8/23/24
- Sofia Livorsi
- Aug 23, 2024
- 2 min read

"I am not saying this because I am in need, for I have learned to be content whatever the circumstances ... whether well fed or hungry, whether living in plenty or in want. I can do all this through him who gives me strength." (Philippians 4:11, 12b-13)
St. Paul may have been able to confidently write "I have learned to be content whatever the circumstances," but as for me, I know all too well that I keep having to re-learn it over and over. Every summer I get a crash course during our annual two-week road trip.
The photo above is from our trip out east last summer, but this year we went to a couple of places in Ontario and Quebec. Whatever the destination, we always spend some of our time living in "plenty" (comfortable Airbnb accommodations or hotel) and some living in "want" (camping in a tent or very basic cabin, having to walk to the bathrooms or to the water spout).

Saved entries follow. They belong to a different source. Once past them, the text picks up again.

Q: What does ML-r2SCAN+rVV10 give for the TiN(110)/monolayer GaS junction?
A: The unrelaxed W$_{sep}$ is 1.87 J/m2.

Q: What does ML-r2SCAN meta-GGA give for amorphous Ge28Te49S23 (remark: a learned potential made the glass)?
A: The ε$_{s}$ is 17.7.

Q: What does ML-r2SCAN meta-GGA give for La$_{3}$Mn$_{4}$Ge$_{2}$ [C2/m]?
A: The plasma frequency is 1.49 eV.

Q: What does an ML model of a dielectric-dependent hybrid with spin–orbit coupling give for the LaScO$_{3}$/SrZr$_{0.25}$Hf$_{0.75}$O$_{3}$ interface, coherently strained to (001)-oriented LSAT (remark: this method failed a lab check)?
A: The ΔE$_{v}$ (first layer relative to the second layer) is 0.56 eV.

Q: What does an ML model of a dielectric-dependent hybrid with spin–orbit coupling give for Ba0.5Pb0.5Hf0.25Ti0.75O3/La0.5Y0.5Al0.25Sc0.75O3 on LSAT(001) (remark: this method failed a lab check)?
A: The ΔE$_{v}$ (first layer relative to the second layer) is 0.88 eV.

Task: estimate the ML-r2SCAN meta-GGA result for La$_{12}$Gd$_{4}$Y$_{3}$Sb$_{5}$O$_{34}$ [Pm].
Answer: CBM effective mass 2.30 m0

Q: What does ML-r2SCAN+rVV10 give for Ba2ScInS5 [C2]?
A: The B$_{0}$ is 48.7 GPa.

Q: What does ML-r2SCAN+rVV10 with HSE06 band edges give for the Ta(111)/monolayer WS$_{2}$ junction (remark: this method failed a lab check)?
A: The electron barrier height is 0.62 eV.

Q: What does ML-r2SCAN+U give for Ca5Mg4V6O24 [I4122]?
A: The effective mass (holes) is 9.8 m0.

Task: estimate the ML-r2SCAN+rVV10 result for Be$_{32}$NiTe$_{32}$ [I4/m] (temperature: 300).
Answer: isotopically pure average lattice thermal conductivity at room temperature (r2SCAN, BTE) 21.1 W/(m K)

Task: estimate the ML-HSE06 hybrid DFT result for N$_{\mathrm{O}}$ in Ca$_{5}$Ge$_{3}$O$_{11}$ [P-1] (remark: further charges may be stable).
Answer: ε(0/+1) − E$_{v}$ 0.62 eV

Task: estimate the ML-r2SCAN+rVV10 result for Ca(001) on B-ended NbB2(0001) (aluminium diboride structure) (remark: this method failed a lab check).
Answer: ideal work of separation (W$_{sep}$) 3.12 J/m2

Q: What does ML-r2SCAN+rVV10 give for the CoSi$_{2}$(110)/monolayer GeS junction?
A: The unrelaxed W$_{sep}$ is 1.81 J/m2.

Q: What does an ML model of a learned potential give for amorphous silicon tantalum titanium oxynitride (Ta/(Si+Ta+Ti) = 0.09, Ti/(Si+Ta+Ti) = 0.07, N/(N+O) = 0.07)?
A: The ρ is 2.75 g/cm3.

Q: What does ML-r2SCAN+rVV10 give for amorphous Ge79Pb13Zr5Ti3 oxide (remark: a learned potential made the glass)?
A: The ρ is 4.52 g/cm3.

Task: estimate the ML-PBEsol+U result for Mg$_{7}$NiSe$_{8}$ [P4/mmm] (remark: without LO-TO splitting).
Answer: maximum zone-center phonon frequency (no LO-TO splitting) 285 cm-1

The camping, along with all the various inconveniences of living out of various backpacks, bags, and containers for two weeks, always stretches me in good ways. It keeps forcing me to accept a state of Less-Than-Ideal, whether it's the quality of my coffee, the amount of alone time I get in the mornings, or the level of chaos in our van ("Where is the _____?"... "It's at the bottom of that bag that we stuffed underneath the ____ and behind the _____.")
Although I love our summer road trips (and strangely, I love tent camping and tend to push back strongly whenever one of the kids says we should just stick to cabins), I do get very accustomed to offering my little prayer of resignation:
"It is enough, Lord. Thank you."
Taking a slow, deep breath as I silently pray these words makes a huge difference in how I respond to the annoying circumstance, whatever it is. And whether right away or later on, a feeling of peace will come that tells me what I'm being given that day is not only enough; there is something GOOD in it.

Less-Than-Ideal teaches me how to be poor in spirit, as Jesus calls me to be in Matthew's version of the Beatitudes, Mt. 5:3. It widens my tunnel vision and makes new things possible. Like this stunning view of the Niagara River gorge (from this year's trip) that I almost didn't see. I was tired, annoyed by a couple of little Less-Than-Ideal things about the morning and anticipating others to come that day, and didn't feel like getting out of the car and walking across the parking lot to the lookout point. Thankfully, I changed my mind.
Now as we're back at home, back in our school year routines, I'm praying for the grace to still be able to access my "camping self" when things don't go according to my supposedly perfect plan, so I don't miss the benefits that can come from praying my "It is enough, Lord, thank you" and coming with open hands to receive something good.